The operation used signed executables associated with Dragon Boss Solutions LLC and an off-the-shelf update mechanism to deliver MSI and PowerShell-based payloads. The key problem is not just adware distribution, but the fact that the trusted signed software chain was used to deliver defense-evasion tooling that tampered with security products.

The broader implication is that attackers can weaponize software that appears low-risk or merely unwanted into an entry point for privileged security-control disruption, making signed binaries and PUP-style tooling a more serious enterprise concern than many teams assume.

Malicious Chrome extensions abuse trusted store access to steal tokens and session data

Researchers found more than 100 malicious Chrome Web Store extensions attempting to steal Google OAuth2 bearer tokens, establish backdoors and carry out ad fraud. The extensions were published across multiple categories and publisher identities, but analysis tied them to shared command-and-control infrastructure.

The campaign included 108 extensions overall, with reporting describing identity theft, Telegram session theft, ad injection and browser backdoor behavior. Because the extensions lived in the official Chrome Web Store, the threat model is more dangerous than sideloaded malware: users could install them through a channel they normally trust.

The broader implication is that browser extensions are now a mature attack surface for account takeover and data exfiltration. Attackers do not need an endpoint exploit if they can persuade users to install a malicious extension that already has access to browser sessions and web content. 

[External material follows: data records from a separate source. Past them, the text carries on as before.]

Estimates for ideal, clean interfaces

ML-r2SCAN+rVV10 predicts that a film of cubic MgAl2O4(111) on orthorhombic MgGeN2(010) has a work of separation of 2.33 J/m².
ML-r2SCAN+rVV10 predicts that a film of orthorhombic NiB(111) on orthorhombic VB(010) has a work of separation of 4.78 J/m².
ML-r2SCAN+rVV10 predicts that a film of cubic Cs2TeBr6(100) on cubic GaP(100) has a work of separation of 0.25 J/m².
ML-r2SCAN+rVV10 gives a RuAl(110)/Al2SiO5(101) (andalusite structure) stack (remark: this method failed a lab check: a work of adhesion's change between two substrates) a work of separation of 1.03 J/m².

Estimates for ideal, clean interfaces

LuPd (100) [Pm3̄m]/Sr₃SiO (010) [Pnma] / estimated r2SCAN+rVV10 (remark: this method failed a lab check: work of separation) / work of separation: 1.45 J/m²
Cr₂AlC (0001) [P6₃/mmc]/W₅Si₃ (100) [I4/mcm] / estimated r2SCAN+rVV10 / work of separation: 3.79 J/m²
TmIn₃ (111) [Pm3̄m]/AuSn (101̄1) [P6₃/mmc] / estimated r2SCAN+rVV10 / work of separation: 1.73 J/m²
MgAl₂O₄ (110) [Fd3̄m]/CaZrO₃ (001) [Pnma] / estimated r2SCAN+rVV10 / work of separation: 2.51 J/m²
Pm-3m KMgH3(110) on Fd-3m ZnAl2O4(110) / estimated r2SCAN+rVV10 / work of separation: 2.19 J/m²
Mg (0001) [P6₃/mmc]/CrB₄ (001) [Pnnm] / estimated r2SCAN+rVV10 / work of separation: 2.4 J/m²
Yb (110) [Fm3̄m]/TiGe₂ (111) [Fddd] / estimated r2SCAN+rVV10 / work of separation: 2.25 J/m²
Gd₂BiO₂ (103) [I4/mmm]/NbN (101̄2) [P6̄m2] / estimated r2SCAN+rVV10 / work of separation: 2.73 J/m²
Pa (110) [I4/mmm]/LaGa₂ (0001) [P6/mmm] / estimated r2SCAN+rVV10 / work of separation: 2.94 J/m²
P6/mmm TiB2(10-11) on Pnma Fe3C(110) / estimated r2SCAN+rVV10 / work of separation: 4.28 J/m²
Zr₅Si₃ (0001) [P6₃/mcm]/Li₃Sb (111) [Fm3̄m] / estimated r2SCAN+rVV10 (remark: this method failed a lab check: work of separation) / work of separation: 1.6 J/m²
Fddd TiSi2(001) on Immm RbO(001) / estimated r2SCAN+rVV10 (remark: this method failed a lab check: work of separation) / work of separation: 0.36 J/m²
Mo (110) [Im3̄m]/HfSi (110) [Pnma] / estimated r2SCAN+rVV10 / work of separation: 4.02 J/m²
Au (001)/CaO (001) stack / estimated r2SCAN+rVV10 (remark: this method failed a lab check: a work of adhesion's change between two substrates) / work of separation: 0.91 J/m²
Cr₃C (011) [Pnma]/LaMg₃ (100) [Fm3̄m] / estimated r2SCAN+rVV10 / work of separation: 3.05 J/m²
SrIn₂O₄ (001) [Pnma]/CdTe (100) [F4̄3m] / estimated r2SCAN+rVV10 / work of separation: 0.66 J/m²
Ni₂Ge (101) [Pnma]/Ti₂N (111) [P4₂/mnm] / estimated r2SCAN+rVV10 / work of separation: 3.71 J/m²
La₂BiO₂ (101) [I4/mmm]/PaN (100) [Fm3̄m] / estimated r2SCAN+rVV10 / work of separation: 1.69 J/m²
Ni₃Se₂ (011̄2) [R32]/TiN (100) [Fm3̄m] / estimated r2SCAN+rVV10 / work of separation: 0.78 J/m²
Ni₃Si (111) [Pm3̄m]/Cu₃Al (001) [Pmmn] / estimated r2SCAN+rVV10 / work of separation: 3.86 J/m²
Mo₃Si (100) [Pm3̄n]/TiAl (101) [P4/mmm] / estimated r2SCAN+rVV10 / work of separation: 4.09 J/m²
ZnTe (111)A [F4̄3m]/Bi₂Te₃ (0001) [R3̄m] / estimated r2SCAN+rVV10 / work of separation: 0.35 J/m²
Sc (0001)/BaO-terminated BaTiO₃ (001) stack / estimated r2SCAN+rVV10 (remark: this method failed a lab check: a work of adhesion's change between two substrates) / work of separation: 1.35 J/m²
C2/m Ni3Sn4(100) on Fd-3m YNi2(100) / estimated r2SCAN+rVV10 / work of separation: 3.13 J/m²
Machine-learning estimates, not calculations

compound	theory	remark	ideal work of separation [J/m²]
LaZn5(11-21) on Al(110)	estimated r2SCAN+rVV10	-	1.94
P63/mmc Mg(10-10) on P4/nmm CaHI(001)	estimated r2SCAN+rVV10	this method failed a lab check: work of separation	0.18
SiC(100) [F-43m] on CuScS2(11-20)	estimated r2SCAN+rVV10	-	2.8
Hf2S(0001) on W2C(010)	estimated r2SCAN+rVV10	-	5.21
Na(100) on Ti3AlC2(0001)	estimated r2SCAN+rVV10	-	1.21
GdTaO4(001) on NdGaO3(001)	estimated r2SCAN+rVV10	-	2.12
Im-3m V(110) on P-43m Cu3VS4(110)	estimated r2SCAN+rVV10	this method failed a lab check: work of separation	3.26
Be(10-10) on IrO2(101)	estimated r2SCAN+rVV10	-	4.31
ScAlN2(010) [wurtzite (10-10)] on KMgF3(110)	estimated r2SCAN+rVV10	-	1.11
Gd2BiO2(103) on Pt(110)	estimated r2SCAN+rVV10	-	2.84
Ti8C5(0001) on BaCO3(001)	estimated r2SCAN+rVV10	this method failed a lab check: work of separation	1.2
LaGa2(0001) on LaNi2(100)	estimated r2SCAN+rVV10	-	2.76
Fd-3m ZrMo2(111) on P63/mmc Hf(0001)	estimated r2SCAN+rVV10	-	5.72
Nb5Te4(110) on NdGa2(0001)	estimated r2SCAN+rVV10	-	1.58
YPt3(100) on Co2FeAl(100)	estimated r2SCAN+rVV10	-	5.44
YNi2(100) on NbAu2(11-20)	estimated r2SCAN+rVV10	-	3.58
NbRh3(100) on TiIr3(100)	estimated r2SCAN+rVV10	-	7.38
P63/mmc Zn(0001) on P42/mnm MgH2(101)	estimated r2SCAN+rVV10	this method failed a lab check: work of separation	0.79
BaS(100) on Cu2HgSiTe4(001)	estimated r2SCAN+rVV10	-	0.69
I4/mmm In(101) on P-3m1 Pr2O3(0001)	estimated r2SCAN+rVV10	this method failed a lab check: work of separation	0.75
hexagonal Co(0001) on Ru4Si3(010)	estimated r2SCAN+rVV10	-	4.38
VIr3(100) on Co2AlSi2(01-11)	estimated r2SCAN+rVV10	-	5.55
VIr3(110) on CaZnF4(001)	estimated r2SCAN+rVV10	this method failed a lab check: work of separation	1.29
NaBr(110) on AlInAs2(112) [zincblende (110)]	estimated r2SCAN+rVV10	-	0.66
Estimates for ideal, clean interfaces

crystal	method	remark	work of separation [J m⁻²]
K(110) on LiYF4(112) (scheelite structure)	surrogate r2SCAN+rVV10	this method failed a lab check: a work of adhesion's change between two substrates	0.41
CuS2(110) [Pa-3] deposited on Pt3Si(10-1) [C2/m]	surrogate r2SCAN+rVV10	-	1.67
Pnnm Ti2Se(100) on P-3m1 CaZn2As2(0001)	surrogate r2SCAN+rVV10	this method failed a lab check: work of separation	1.91
NiSi2(110) [Fm-3m] deposited on NbTe4(110) [P4/mcc]	surrogate r2SCAN+rVV10	-	0.71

Surrogate-model predictions

hexagonal Zr₅Si₃ (101̄0) on cubic La₂Hf₂O₇ (110)
functional: estimated r2SCAN+rVV10
remark: this method failed a lab check: work of separation
W_sep: 1.36 J/m²

P4/nmm ThOS(001) on Fm-3m NaBr(100)
functional: estimated r2SCAN+rVV10
W_sep: 0.71 J/m²

α-W (111) on cubic Nb₃Sn (111)
functional: estimated r2SCAN+rVV10
W_sep: 5.87 J/m²

hcp Lu (0001) on trigonal IrGe₄ (0001)
functional: estimated r2SCAN+rVV10
W_sep: 3.7 J/m²

Fd-3m Si(100) on Pna21 BiInO3(110)
functional: estimated r2SCAN+rVV10
W_sep: 1.48 J/m²

CsCl-type HoHg (110) on cubic ScPt (111)
functional: estimated r2SCAN+rVV10
W_sep: 2.68 J/m²

zircon-type YVO₄ (100) on trigonal PtS₂ (0001)
functional: estimated r2SCAN+rVV10
W_sep: 0.36 J/m²

Cmcm CrB(021) on P6222 TaGe2(10-11)
functional: estimated r2SCAN+rVV10
W_sep: 4.44 J/m²

antiperovskite Ti₃InN (100) on tetragonal Cu₂ZnSnSe₄ (100)
functional: estimated r2SCAN+rVV10
remark: this method failed a lab check: work of separation
W_sep: 2.6 J/m²

cubic V₃Ge (100) on tetragonal BaNb₄O₆ (001)
functional: estimated r2SCAN+rVV10
W_sep: 2.12 J/m²

orthorhombic Sr₂Nb₂O₇ (010) on tetragonal CuGaS₂ (110)
functional: estimated r2SCAN+rVV10
W_sep: 0.33 J/m²

zircon-type NbBO₄ (110) on cubic LaN (100)
functional: estimated r2SCAN+rVV10
W_sep: 0.86 J/m²

bcc Nb (110) on monoclinic CoGe (110)
functional: estimated r2SCAN+rVV10
W_sep: 4.19 J/m²

Fm-3m Co2MnSi(211) on P63/mmc Ru(0001)
functional: estimated r2SCAN+rVV10
W_sep: 4.59 J/m²

R-3c AlF3(01-12) on F-43m BeS(100)
functional: estimated r2SCAN+rVV10
W_sep: 1.51 J/m²

orthorhombic Zr₃AlN (021) on fcc Cu (111)
functional: estimated r2SCAN+rVV10
W_sep: 3.54 J/m²

tetragonal ZrS (001) on cubic AlSb (110)
functional: estimated r2SCAN+rVV10
remark: this method failed a lab check: work of separation
W_sep: 0.38 J/m²

cubic BaMoO₃ (110) on cubic TbNiSb (110)
functional: estimated r2SCAN+rVV10
remark: this method failed a lab check: work of separation
W_sep: 1.8 J/m²

cubic V₃Ge (100) on tetragonal MoO₂ (001)
functional: estimated r2SCAN+rVV10
W_sep: 3.68 J/m²

cubic HfN (100) on B2 TbMg (110)
functional: estimated r2SCAN+rVV10
W_sep: 2.02 J/m²

rhombohedral AgScO₂ (011̄2) on orthorhombic antiperovskite Sr₃SiO (010)
functional: estimated r2SCAN+rVV10
W_sep: 1.18 J/m²

hexagonal AuSn (101̄0) on hexagonal La (0001)
functional: estimated r2SCAN+rVV10
W_sep: 2.74 J/m²

cubic FeNi₃ (111) on orthorhombic Hf₃AlN (010)
functional: estimated r2SCAN+rVV10
W_sep: 4.47 J/m²

cubic ZnS (111)A on rhombohedral NaYS₂ (0001)
functional: estimated r2SCAN+rVV10
W_sep: 0.78 J/m²

chalcopyrite CuBS₂ (110) on cubic YN (100)
functional: estimated r2SCAN+rVV10
W_sep: 0.69 J/m²

trigonal CaZn₂P₂ (0001) on tetragonal SrMoO₄ (112)
functional: estimated r2SCAN+rVV10
W_sep: 0.61 J/m²

interface between RuAl (110) and CoSi₂ (111) (fluorite structure)
functional: estimated r2SCAN+rVV10
remark: this method has passed no lab check, and failed one on pairs that react
W_sep: 3.89 J/m²

hexagonal ZnO (101̄0) on β-TeO₃ (011̄2)
functional: estimated r2SCAN+rVV10
W_sep: 1.65 J/m²

α-Al (110) on orthorhombic RuSb₂ (010)
functional: estimated r2SCAN+rVV10
remark: this method failed a lab check: work of separation
W_sep: 1.72 J/m²

rhombohedral NiTiO₃ (0001) on trigonal MgAl₂C₂ (0001)
functional: estimated r2SCAN+rVV10
W_sep: 1.65 J/m²

fluorite-type PrH₂ (111) on fcc Pd (100)
functional: estimated r2SCAN+rVV10
W_sep: 3.34 J/m²

rhombohedral MgAl₂Se₄ (0001) on monoclinic Zn₂V₂O₇ (110)
functional: estimated r2SCAN+rVV10
W_sep: 0.27 J/m²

Approximate values: calculated results with some random noise added.

Our approximate r2SCAN+rVV10 with HSE06 band edges estimate of the electron injection barrier for monoclinic Pt5Se4(001) on a cubic Si(110) substrate (remark: this method failed a lab check: a barrier's change between two metals on one substrate) is 0.5 eV.
The approximate HSE06 + SOC prediction for the band offset VBM(first layer) − VBM(second layer) of the AlAs0.375P0.125Sb0.5/GaAsSb (Sb content 56.25%) heterojunction (substrate: InP(110)) is about -0.61 eV.
For the In0.1875Al0.0625Ga0.75Sb/GaSb heterojunction (substrate: GaSb(001)), approximate HSE06 + SOC gives the band offset CBM(second layer) − CBM(first layer) as about -0.02 eV.
With exchange and correlation described by approximate DFT (r2SCAN), the E_a for diffusion for Ni migration by the vacancy mechanism in Ru (P63/mmc, hcp, on Ru's site, paired with a vacancy of Ru) is about 4.55 eV.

Token theft and session abuse undermine MFA protections in Microsoft 365 attacks

 Security researchers reported a targeted campaign using session hijacking and token abuse to compromise Microsoft environments. The attacks focused on high-value users and relied on trusted authentication flows and active sessions rather than traditional credential theft.

A key aspect of the activity was the theft of session cookies or authentication tokens, which allowed attackers to operate inside the environment without reauthenticating. Once a valid session is obtained, MFA and password controls no longer provide effective protection because the session is already trusted by the system.

This represents a post-authentication attack model in which attackers exploit active authenticated sessions rather than credentials, maintain access after password resets and abuse legitimate user context across trusted services and workflows to avoid detection.